» **EXERCISE DIRECTIONS**: Only certain lines below are wanted: those starting at the line containing "nm⁻²: -2.19 eV" and ending at the line containing "optB88-vdW//r2SCAN+rVV10 predicts that", both included, each retyped exactly.

» **EXERCISE DATA**:
Calculated properties

Calculations on Ni2Pt3 (211) (P4/m, No. 83) with r2SCAN meta-GGA yield a vacuum work function of 5.16 eV.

First-principles data

1. MgTe (space group Fm-3m): HSE06 total magnetic moment per atom 0.00 Bohr magnetons per atom
2. Ba3Au2Bi2 (space group R3m): r²SCAN+rVV10 E_f -0.86 eV atom⁻¹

DFT results

AgZn2GaTe4 [I-42m], carriers: electrons by a calculation of masses (PBEsol's bands fitted to HSE06's, with spin-orbit coupling) => least vertical distance from the electrons' band to the next, near its edge, in HSE06 1.04 eV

Calculated properties

La2C (Fd-3m) | r2SCAN | average QTAIM atomic volume of La: 30.8 Å³ | average QTAIM atomic volume of C: 19.6 Å³
CsZn2CrBr8 (R-3) | r2SCAN+U+rVV10 | average QTAIM atomic volume of Cs: 38.2 Å³ | average QTAIM atomic volume of Zn: 13.8 Å³ | average QTAIM atomic volume of Cr: 10.3 Å³ | average QTAIM atomic volume of Br: 34.2 Å³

Calculated properties

Au1 Ba2 Sb1 (P4/mmm); PET-OMat-S (machine-learned potential); incompressibility 30 GPa
Ca1 O7 Si2 Sn1 (C2); GGA-PBEsol; incompressibility 141 GPa
Al1 Ni1 P1 (F-43m); HISS; incompressibility 165 GPa
SnHg6S3Te4 (Cm); PET-MAD-S 1.6 (machine-learned potential); incompressibility 18 GPa
Ag1 Au1 Ba1 S2 (Cmme); GGA-PBEsol; incompressibility 62 GPa
H2 Lu2 Se1 Te1 (P-6m2), 1 + 1 superlattice; PET-OMat-S (machine-learned potential); incompressibility 71 GPa
CaZrSiGeO7 (P1); rigid-ion Morse (force field); incompressibility 155 GPa
BaSrZn2SiGe (P3m1); PET-MAD-S 1.6 (machine-learned potential); incompressibility 50 GPa
Cd4ZnS3Se2 (R3m); PET-OMAD-S (machine-learned potential); incompressibility 58 GPa
As1 Ge1 Ti1 (I4mm); HSE; incompressibility 120 GPa
Cu1 Ir3 Y2 (R-3m); GGA-PBEsol; incompressibility 188 GPa
VPd2Zn (P4/mmm); GGA-PBEsol; incompressibility 191 GPa
Na1 Rh1 Te2 (R3m); PET-OMat-S (machine-learned potential); incompressibility 38 GPa
Al1 Ba3 O5 (I4/mcm); MACE-MPA-0 (machine-learned potential); incompressibility 67 GPa
Ca1 P2 Ru2 Sr1 (Imma); GGA-PBEsol; incompressibility 42 GPa
MnCuP4 (P2/m); HSE; incompressibility 152 GPa
Ba3 Bi2 (R-3); GGA-PBEsol; incompressibility 25 GPa
Br2 Cl1 Cs2 I3 S1 (Fmm2); GGA-PBEsol; incompressibility 11 GPa
BaScTe2F (P4/mmm); PET-MAD-S 1.6 (machine-learned potential); incompressibility 53 GPa
Al1 As4 B1 Ga2 (I-42m); PET-OMAD-S (machine-learned potential); incompressibility 77 GPa
Ag2 Ca1 Te2 (P-3m1); vdW-DF3-opt2; incompressibility 48 GPa
Hg1 La1 Si1 (I41md); HSE; incompressibility 80 GPa
Ir3 Ru1 Sc6 Tl2 (I4mm); PET-OMat-S (machine-learned potential); incompressibility 94 GPa
As1 S1 Sn2 (R-3m); MACE-MPA-0 (machine-learned potential); incompressibility 55 GPa
Ge1 Pb1 Si2 Sn4 (I-4); PET-OMat-S (machine-learned potential); incompressibility 43 GPa
Na2BiInS4 (P2/m); GGA-PBEsol; incompressibility 46 GPa
Ag1 In1 Pt1 Sc1 (F-43m); MACE-MPA-0 (machine-learned potential); incompressibility 104 GPa
Ge2 O6 Ti1 (P-31m); SevenNet-0 (machine-learned potential); incompressibility 200 GPa
Hf1 Mg3 Ni6 Zr2 (Immm); GGA-PBEsol; incompressibility 134 GPa
Co4 Ni5 (I4/mmm); GGA-PBEsol; incompressibility 237 GPa
YScCO (P63mc); GGA-PBEsol; incompressibility 142 GPa
H6 K2 Na1 Rh1 (P-3m1); BLYP; incompressibility 13 GPa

When the cyclo[C(CH₂)CHCHCHCH] ring adsorbed on Si-terminated PtSi(011) (b < a < c setting) is calculated with detailed balance with unit sticking on optB88-vdW//rev-vdW-DF2 (remark: the same calculation in rev-vdW-DF2 missed its lab check on binding energies), the log10 of the desorption rate constant in s⁻¹ (200 °C) is -10.3, the log10 of the desorption rate constant in s⁻¹ (300 °C) is -5.3 and the log10 of the desorption rate constant in s⁻¹ (400 °C) is -1.8.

crystal & space group & case & measured & functional & calculated smallest direct band-gap energy E_g,dir [eV] \\
\hline
K2Au2SnS4 & P-1 & at the r2SCAN+rVV10 geometry & - & HISS & 3.36 \\
CsCuZrS3 & Cmcm & - & band gap 1.42 eV (diffuse reflectance) & HSE06+D3 & 1.48 \\
Na2Te & Fm-3m & on the r2SCAN+rVV10 structure & - & evGW0 & 4.24 \\
spinel ZnGa2O4 & Fd-3m & single point on the r2SCAN geometry & - & HSE06 with spin-orbit coupling & 4.60 \\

{"formula": "Ni2GaSb", "sg": "Pmn21", "xc": "GGA-PBEsol", "formation energy [eV per atom]": -0.27}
First-principles data

adlayer of dmbd on Ru(10-11), 0.93 nm² cell, dmbd: 2,3-dimethylbutadiene
functional: RPBE//rev-vdW-DF2
remark: not checked against measurements
mean adsorption energy (per adsorbate, negative for favorable adsorption) at a surface density of 1.1 nm⁻²: -1.04 eV
mean adsorption energy (per adsorbate, negative for favorable adsorption) at a surface density of 2.2 nm⁻²: -0.69 eV
mean adsorption energy (per adsorbate, negative for favorable adsorption) at a surface density of 3.2 nm⁻²: 0.12 eV

surface-bound NO on the (111) facet of molybdenum, simulation cell of 1.2 nm² in the surface plane
functional: rev-vdW-DF2
remark: the surface itself rearranges; at best metastable in rev-vdW-DF2; a forced packing, past saturation
mean adsorption energy (per adsorbate, negative for favorable adsorption) at a surface density of 17.5 nm⁻²: -2.19 eV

Computed values

| compound | theory | remark | D(0 K) [eV] |
|---|---|---|---|
| loss of NH3⁺ from gaseous HfF(NH3)⁺ to leave neutral HfF | ωB97M-V//ωB97X-D3(BJ) | not checked against measurements; spin-contaminated | 5.10 |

Simulation summary

optB88-vdW//r2SCAN+rVV10 predicts that (1-ethyl-1,4-cyclohexadiene)(ethylbenzene)ruthenium adsorbed on a full inhibitor layer of trimethoxy(propyl)silane (bound by Si(nPr)(OMe)3 → SiC5H13O2* + CH3O*; 1.7 per nm²) on clean TiN (100) facet (lateral cell area: 1.78 nm²) (remark: not checked against measurements; its electronic state is in doubt) has a molecular adsorption energy (negative if bound) of -0.89 eV.

r2SCAN+rVV10 predicts that MoO2Br2 adsorbed on clean Pt(111) (lateral cell area: 1.07 nm²) (remark: its electronic state is in doubt; the adsorbed molecule has a nearly broken bond) has a change in the cell's dipole moment on adsorption (positive if its positive end points outward) of -0.01 e Å, a change in work function on adsorption of 0.03 eV, a zero-point correction to the adsorption energy of 0.00 eV and a harmonic entropy of adsorption (250 °C, 1 bar) of -186 J/(mol K).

» **RESPONSE TO THE EXERCISE**:
mean adsorption energy (per adsorbate, negative for favorable adsorption) at a surface density of 17.5 nm⁻²: -2.19 eV

Computed values

| compound | theory | remark | D(0 K) [eV] |
|---|---|---|---|
| loss of NH3⁺ from gaseous HfF(NH3)⁺ to leave neutral HfF | ωB97M-V//ωB97X-D3(BJ) | not checked against measurements; spin-contaminated | 5.10 |

Simulation summary

optB88-vdW//r2SCAN+rVV10 predicts that (1-ethyl-1,4-cyclohexadiene)(ethylbenzene)ruthenium adsorbed on a full inhibitor layer of trimethoxy(propyl)silane (bound by Si(nPr)(OMe)3 → SiC5H13O2* + CH3O*; 1.7 per nm²) on clean TiN (100) facet (lateral cell area: 1.78 nm²) (remark: not checked against measurements; its electronic state is in doubt) has a molecular adsorption energy (negative if bound) of -0.89 eV.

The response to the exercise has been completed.